TASK BRIEF:
Copy, word for word, the lines of the entries below between the one with "First-principles data" and the one with "Mg-substituted wurtzite BeO", inclusive, and leave out everything else.

DATA FOR THE TASK:
__________

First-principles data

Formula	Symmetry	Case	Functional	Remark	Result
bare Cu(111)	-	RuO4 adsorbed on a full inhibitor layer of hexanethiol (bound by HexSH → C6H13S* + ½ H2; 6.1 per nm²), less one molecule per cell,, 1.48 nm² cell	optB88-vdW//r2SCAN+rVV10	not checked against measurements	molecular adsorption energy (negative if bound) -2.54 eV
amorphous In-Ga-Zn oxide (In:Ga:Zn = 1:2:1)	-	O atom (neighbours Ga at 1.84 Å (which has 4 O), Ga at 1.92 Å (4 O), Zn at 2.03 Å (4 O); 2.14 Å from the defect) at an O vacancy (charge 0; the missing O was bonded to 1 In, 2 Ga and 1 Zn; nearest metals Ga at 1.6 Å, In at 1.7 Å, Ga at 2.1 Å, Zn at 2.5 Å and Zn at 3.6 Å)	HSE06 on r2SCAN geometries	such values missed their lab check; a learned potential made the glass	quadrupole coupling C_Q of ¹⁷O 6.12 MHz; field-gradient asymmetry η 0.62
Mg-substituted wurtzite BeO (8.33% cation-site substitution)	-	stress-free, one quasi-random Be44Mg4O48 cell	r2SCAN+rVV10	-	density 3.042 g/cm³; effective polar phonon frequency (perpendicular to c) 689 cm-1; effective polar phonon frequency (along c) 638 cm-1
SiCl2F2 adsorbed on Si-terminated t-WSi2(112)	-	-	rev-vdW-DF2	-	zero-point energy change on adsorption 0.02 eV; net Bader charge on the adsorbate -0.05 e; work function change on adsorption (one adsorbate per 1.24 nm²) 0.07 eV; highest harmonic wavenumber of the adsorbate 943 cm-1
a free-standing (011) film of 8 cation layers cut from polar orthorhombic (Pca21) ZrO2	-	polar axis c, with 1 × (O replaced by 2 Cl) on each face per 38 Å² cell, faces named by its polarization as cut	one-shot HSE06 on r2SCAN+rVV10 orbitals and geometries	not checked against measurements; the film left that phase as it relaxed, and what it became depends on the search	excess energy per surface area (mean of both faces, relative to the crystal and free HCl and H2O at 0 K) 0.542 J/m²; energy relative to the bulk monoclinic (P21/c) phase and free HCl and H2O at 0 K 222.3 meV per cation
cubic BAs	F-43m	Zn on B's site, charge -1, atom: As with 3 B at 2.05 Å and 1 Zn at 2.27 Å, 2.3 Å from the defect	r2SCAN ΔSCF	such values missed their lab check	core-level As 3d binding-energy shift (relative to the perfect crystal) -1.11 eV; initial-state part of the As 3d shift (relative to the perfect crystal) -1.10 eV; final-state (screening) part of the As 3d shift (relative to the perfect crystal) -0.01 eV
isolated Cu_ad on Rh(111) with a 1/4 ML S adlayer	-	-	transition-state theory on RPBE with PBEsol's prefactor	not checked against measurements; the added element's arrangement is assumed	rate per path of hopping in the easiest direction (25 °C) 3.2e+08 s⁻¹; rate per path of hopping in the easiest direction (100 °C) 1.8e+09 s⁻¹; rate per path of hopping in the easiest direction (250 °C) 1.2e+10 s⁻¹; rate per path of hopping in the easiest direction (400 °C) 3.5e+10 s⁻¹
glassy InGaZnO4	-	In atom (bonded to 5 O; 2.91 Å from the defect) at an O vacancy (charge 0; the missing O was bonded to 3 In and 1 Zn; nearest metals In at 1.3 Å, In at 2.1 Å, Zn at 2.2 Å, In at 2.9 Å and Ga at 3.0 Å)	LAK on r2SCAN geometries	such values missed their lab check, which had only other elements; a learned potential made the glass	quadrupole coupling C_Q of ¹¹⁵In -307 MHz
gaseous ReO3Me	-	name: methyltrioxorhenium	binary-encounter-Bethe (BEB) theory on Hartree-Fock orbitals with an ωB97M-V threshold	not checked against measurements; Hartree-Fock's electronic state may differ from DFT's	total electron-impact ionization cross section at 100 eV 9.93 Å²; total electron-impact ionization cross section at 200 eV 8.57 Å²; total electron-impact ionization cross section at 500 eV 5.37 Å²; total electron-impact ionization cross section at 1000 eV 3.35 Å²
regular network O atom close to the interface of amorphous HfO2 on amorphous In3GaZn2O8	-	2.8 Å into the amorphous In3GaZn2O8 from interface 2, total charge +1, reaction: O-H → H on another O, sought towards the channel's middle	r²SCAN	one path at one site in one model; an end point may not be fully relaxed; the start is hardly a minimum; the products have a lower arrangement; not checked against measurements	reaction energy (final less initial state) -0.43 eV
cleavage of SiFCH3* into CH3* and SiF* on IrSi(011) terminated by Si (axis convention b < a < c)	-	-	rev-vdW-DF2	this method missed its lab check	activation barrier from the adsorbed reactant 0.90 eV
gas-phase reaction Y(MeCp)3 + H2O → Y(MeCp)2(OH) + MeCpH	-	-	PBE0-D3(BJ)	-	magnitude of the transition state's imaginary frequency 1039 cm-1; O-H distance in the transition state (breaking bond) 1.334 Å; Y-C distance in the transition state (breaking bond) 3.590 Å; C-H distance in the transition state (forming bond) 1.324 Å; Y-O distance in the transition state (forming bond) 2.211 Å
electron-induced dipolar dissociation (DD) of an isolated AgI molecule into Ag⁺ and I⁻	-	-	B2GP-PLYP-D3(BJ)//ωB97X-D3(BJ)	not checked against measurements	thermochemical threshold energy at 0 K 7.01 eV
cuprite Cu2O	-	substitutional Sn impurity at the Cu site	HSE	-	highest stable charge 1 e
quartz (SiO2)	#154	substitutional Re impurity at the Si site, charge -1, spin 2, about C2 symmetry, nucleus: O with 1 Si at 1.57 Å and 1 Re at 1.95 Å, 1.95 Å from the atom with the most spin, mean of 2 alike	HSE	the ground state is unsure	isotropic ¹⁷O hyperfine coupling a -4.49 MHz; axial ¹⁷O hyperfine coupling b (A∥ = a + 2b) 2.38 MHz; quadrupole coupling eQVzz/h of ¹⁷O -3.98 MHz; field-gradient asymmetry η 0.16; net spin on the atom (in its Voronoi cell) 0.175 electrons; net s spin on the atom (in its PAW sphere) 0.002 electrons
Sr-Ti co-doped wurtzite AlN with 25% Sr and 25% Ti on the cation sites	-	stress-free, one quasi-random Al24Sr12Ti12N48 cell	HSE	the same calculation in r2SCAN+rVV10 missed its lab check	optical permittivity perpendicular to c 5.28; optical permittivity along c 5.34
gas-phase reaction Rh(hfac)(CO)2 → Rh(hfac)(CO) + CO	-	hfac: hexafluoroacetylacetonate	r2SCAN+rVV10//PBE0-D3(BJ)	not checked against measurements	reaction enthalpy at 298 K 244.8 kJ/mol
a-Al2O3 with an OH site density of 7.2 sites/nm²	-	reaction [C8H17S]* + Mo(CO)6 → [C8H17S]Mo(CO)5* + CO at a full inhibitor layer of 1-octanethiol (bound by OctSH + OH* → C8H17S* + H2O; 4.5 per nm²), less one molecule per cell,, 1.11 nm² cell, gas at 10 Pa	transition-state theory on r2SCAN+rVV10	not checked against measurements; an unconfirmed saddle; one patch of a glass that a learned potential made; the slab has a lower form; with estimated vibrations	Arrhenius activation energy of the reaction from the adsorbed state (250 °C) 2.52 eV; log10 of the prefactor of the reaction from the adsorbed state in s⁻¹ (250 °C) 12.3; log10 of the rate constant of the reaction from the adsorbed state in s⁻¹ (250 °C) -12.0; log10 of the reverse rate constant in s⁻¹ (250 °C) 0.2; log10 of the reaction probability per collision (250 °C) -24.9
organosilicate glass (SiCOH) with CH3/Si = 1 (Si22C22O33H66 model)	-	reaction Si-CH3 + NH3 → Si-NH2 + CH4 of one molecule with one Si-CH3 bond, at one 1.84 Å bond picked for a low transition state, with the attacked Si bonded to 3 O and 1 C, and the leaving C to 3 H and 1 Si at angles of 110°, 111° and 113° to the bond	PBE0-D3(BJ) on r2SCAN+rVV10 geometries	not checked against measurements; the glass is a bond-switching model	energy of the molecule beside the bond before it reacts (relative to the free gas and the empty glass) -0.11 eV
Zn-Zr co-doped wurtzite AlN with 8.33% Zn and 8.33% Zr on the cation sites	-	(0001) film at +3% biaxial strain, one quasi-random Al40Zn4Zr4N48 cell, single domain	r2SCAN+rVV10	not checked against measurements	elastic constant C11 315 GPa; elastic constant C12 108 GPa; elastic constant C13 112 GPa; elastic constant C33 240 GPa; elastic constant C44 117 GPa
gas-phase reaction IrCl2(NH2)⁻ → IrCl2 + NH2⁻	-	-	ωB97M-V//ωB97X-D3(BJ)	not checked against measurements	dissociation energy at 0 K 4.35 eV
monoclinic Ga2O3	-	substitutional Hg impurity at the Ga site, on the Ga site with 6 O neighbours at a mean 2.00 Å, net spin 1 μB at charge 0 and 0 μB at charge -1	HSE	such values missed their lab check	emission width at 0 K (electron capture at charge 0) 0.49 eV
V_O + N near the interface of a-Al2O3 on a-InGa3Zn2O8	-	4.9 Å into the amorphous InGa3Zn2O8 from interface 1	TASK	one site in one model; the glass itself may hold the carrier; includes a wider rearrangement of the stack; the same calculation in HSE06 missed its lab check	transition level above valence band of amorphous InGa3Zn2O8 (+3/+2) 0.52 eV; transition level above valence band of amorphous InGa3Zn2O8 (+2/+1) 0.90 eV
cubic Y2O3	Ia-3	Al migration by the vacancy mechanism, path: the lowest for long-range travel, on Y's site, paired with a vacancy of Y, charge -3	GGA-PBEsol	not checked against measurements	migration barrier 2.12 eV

__________

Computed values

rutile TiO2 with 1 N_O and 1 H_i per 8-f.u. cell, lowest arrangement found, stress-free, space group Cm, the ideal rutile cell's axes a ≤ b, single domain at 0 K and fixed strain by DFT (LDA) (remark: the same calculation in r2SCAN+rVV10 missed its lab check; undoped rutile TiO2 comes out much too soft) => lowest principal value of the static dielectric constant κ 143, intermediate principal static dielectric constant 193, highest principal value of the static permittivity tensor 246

__________

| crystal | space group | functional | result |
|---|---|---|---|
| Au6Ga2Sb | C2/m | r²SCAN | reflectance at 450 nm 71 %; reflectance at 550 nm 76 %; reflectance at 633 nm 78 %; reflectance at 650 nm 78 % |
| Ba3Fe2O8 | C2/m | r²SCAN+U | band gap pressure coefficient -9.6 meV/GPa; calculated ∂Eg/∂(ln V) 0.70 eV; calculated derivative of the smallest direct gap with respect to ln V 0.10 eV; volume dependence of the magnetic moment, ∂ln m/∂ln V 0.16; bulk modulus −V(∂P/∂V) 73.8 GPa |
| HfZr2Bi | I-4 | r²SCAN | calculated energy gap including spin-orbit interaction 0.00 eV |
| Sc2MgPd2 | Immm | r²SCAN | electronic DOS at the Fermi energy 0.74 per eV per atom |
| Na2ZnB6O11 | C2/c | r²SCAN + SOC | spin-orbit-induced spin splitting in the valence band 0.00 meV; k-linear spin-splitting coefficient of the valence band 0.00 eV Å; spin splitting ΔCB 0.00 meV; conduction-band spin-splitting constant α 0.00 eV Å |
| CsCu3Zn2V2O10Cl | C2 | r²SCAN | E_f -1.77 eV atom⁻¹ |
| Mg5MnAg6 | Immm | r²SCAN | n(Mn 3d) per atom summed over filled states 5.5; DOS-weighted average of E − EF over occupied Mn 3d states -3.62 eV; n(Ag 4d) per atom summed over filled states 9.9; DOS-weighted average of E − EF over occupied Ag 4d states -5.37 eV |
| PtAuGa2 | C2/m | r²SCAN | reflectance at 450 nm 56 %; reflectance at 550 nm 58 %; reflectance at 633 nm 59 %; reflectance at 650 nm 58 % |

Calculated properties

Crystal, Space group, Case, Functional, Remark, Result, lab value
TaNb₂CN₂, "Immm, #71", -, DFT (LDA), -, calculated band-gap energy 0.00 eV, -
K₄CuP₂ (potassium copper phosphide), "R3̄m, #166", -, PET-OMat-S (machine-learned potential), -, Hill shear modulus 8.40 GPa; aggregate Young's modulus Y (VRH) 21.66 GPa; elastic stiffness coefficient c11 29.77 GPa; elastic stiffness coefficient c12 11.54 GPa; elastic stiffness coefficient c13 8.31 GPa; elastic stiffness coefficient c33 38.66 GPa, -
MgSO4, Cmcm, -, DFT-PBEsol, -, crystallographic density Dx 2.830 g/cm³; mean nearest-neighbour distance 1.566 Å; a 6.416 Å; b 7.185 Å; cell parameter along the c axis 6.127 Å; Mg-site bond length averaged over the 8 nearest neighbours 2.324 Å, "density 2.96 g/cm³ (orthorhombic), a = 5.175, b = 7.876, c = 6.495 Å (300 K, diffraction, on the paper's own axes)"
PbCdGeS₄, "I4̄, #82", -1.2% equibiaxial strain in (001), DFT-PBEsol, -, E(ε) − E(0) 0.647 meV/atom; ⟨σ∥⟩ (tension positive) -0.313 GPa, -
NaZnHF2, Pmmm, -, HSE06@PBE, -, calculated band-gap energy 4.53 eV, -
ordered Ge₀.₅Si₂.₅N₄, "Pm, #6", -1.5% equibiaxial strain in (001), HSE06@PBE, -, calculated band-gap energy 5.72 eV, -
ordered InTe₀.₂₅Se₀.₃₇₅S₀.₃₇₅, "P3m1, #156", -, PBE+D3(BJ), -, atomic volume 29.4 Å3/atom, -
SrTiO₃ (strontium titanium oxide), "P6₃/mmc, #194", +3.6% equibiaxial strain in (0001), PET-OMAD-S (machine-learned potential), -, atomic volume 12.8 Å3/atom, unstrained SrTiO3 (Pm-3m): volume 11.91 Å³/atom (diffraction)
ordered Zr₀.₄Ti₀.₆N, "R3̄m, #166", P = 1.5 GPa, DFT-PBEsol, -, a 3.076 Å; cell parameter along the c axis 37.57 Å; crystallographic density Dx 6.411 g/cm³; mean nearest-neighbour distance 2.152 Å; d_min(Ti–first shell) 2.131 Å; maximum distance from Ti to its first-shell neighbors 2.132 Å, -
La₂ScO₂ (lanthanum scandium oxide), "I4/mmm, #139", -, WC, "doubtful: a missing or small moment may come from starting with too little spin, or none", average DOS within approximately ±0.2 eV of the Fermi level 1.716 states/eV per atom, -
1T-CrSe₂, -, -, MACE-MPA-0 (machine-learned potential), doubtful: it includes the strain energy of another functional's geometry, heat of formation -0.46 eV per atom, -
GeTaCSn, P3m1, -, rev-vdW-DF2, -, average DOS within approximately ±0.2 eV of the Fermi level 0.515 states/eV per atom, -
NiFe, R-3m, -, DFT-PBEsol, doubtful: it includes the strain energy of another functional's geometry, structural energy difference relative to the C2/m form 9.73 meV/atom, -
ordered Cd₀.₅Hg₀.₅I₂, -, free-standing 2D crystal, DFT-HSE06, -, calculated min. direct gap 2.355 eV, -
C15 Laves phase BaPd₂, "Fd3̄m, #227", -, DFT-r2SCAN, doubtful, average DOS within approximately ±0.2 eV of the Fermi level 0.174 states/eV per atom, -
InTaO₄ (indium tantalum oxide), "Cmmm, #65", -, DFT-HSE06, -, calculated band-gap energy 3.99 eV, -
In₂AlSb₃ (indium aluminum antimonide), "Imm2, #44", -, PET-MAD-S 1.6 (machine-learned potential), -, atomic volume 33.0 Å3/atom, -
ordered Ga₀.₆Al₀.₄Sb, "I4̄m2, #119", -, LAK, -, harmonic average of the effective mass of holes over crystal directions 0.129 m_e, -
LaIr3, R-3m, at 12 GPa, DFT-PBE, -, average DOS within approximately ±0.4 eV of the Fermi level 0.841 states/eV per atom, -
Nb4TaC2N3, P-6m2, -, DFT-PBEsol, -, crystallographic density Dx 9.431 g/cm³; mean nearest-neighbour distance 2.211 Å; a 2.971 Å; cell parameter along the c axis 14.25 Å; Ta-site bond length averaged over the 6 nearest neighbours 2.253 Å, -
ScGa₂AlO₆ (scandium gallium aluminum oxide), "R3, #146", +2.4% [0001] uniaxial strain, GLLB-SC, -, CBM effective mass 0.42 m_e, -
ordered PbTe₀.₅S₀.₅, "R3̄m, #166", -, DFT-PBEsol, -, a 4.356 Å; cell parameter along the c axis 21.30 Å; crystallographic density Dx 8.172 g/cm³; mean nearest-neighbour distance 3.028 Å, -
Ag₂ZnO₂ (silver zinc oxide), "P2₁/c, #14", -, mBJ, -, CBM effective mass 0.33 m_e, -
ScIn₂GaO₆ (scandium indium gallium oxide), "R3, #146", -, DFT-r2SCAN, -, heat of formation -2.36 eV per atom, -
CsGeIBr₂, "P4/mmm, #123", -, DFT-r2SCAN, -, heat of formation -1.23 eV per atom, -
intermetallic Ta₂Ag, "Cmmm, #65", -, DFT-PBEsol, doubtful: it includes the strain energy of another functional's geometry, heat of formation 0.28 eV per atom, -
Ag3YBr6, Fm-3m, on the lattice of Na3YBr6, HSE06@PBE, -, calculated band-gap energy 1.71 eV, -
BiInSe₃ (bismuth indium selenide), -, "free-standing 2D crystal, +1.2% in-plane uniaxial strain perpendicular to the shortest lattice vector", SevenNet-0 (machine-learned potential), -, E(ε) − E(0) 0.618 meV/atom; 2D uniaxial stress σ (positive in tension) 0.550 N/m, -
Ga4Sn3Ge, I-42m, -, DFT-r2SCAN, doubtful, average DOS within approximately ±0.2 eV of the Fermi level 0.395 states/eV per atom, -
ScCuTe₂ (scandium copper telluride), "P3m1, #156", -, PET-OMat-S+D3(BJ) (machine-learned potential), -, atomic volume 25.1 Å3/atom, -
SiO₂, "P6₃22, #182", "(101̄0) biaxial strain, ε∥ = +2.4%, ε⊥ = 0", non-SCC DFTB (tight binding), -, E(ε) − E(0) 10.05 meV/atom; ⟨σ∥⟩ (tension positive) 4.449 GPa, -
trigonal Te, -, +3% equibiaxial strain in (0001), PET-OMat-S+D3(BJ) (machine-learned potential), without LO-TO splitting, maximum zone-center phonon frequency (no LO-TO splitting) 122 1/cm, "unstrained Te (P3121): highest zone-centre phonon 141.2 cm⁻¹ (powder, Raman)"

__________

FINISHED TASK:
First-principles data

Formula	Symmetry	Case	Functional	Remark	Result
bare Cu(111)	-	RuO4 adsorbed on a full inhibitor layer of hexanethiol (bound by HexSH → C6H13S* + ½ H2; 6.1 per nm²), less one molecule per cell,, 1.48 nm² cell	optB88-vdW//r2SCAN+rVV10	not checked against measurements	molecular adsorption energy (negative if bound) -2.54 eV
amorphous In-Ga-Zn oxide (In:Ga:Zn = 1:2:1)	-	O atom (neighbours Ga at 1.84 Å (which has 4 O), Ga at 1.92 Å (4 O), Zn at 2.03 Å (4 O); 2.14 Å from the defect) at an O vacancy (charge 0; the missing O was bonded to 1 In, 2 Ga and 1 Zn; nearest metals Ga at 1.6 Å, In at 1.7 Å, Ga at 2.1 Å, Zn at 2.5 Å and Zn at 3.6 Å)	HSE06 on r2SCAN geometries	such values missed their lab check; a learned potential made the glass	quadrupole coupling C_Q of ¹⁷O 6.12 MHz; field-gradient asymmetry η 0.62
Mg-substituted wurtzite BeO (8.33% cation-site substitution)	-	stress-free, one quasi-random Be44Mg4O48 cell	r2SCAN+rVV10	-	density 3.042 g/cm³; effective polar phonon frequency (perpendicular to c) 689 cm-1; effective polar phonon frequency (along c) 638 cm-1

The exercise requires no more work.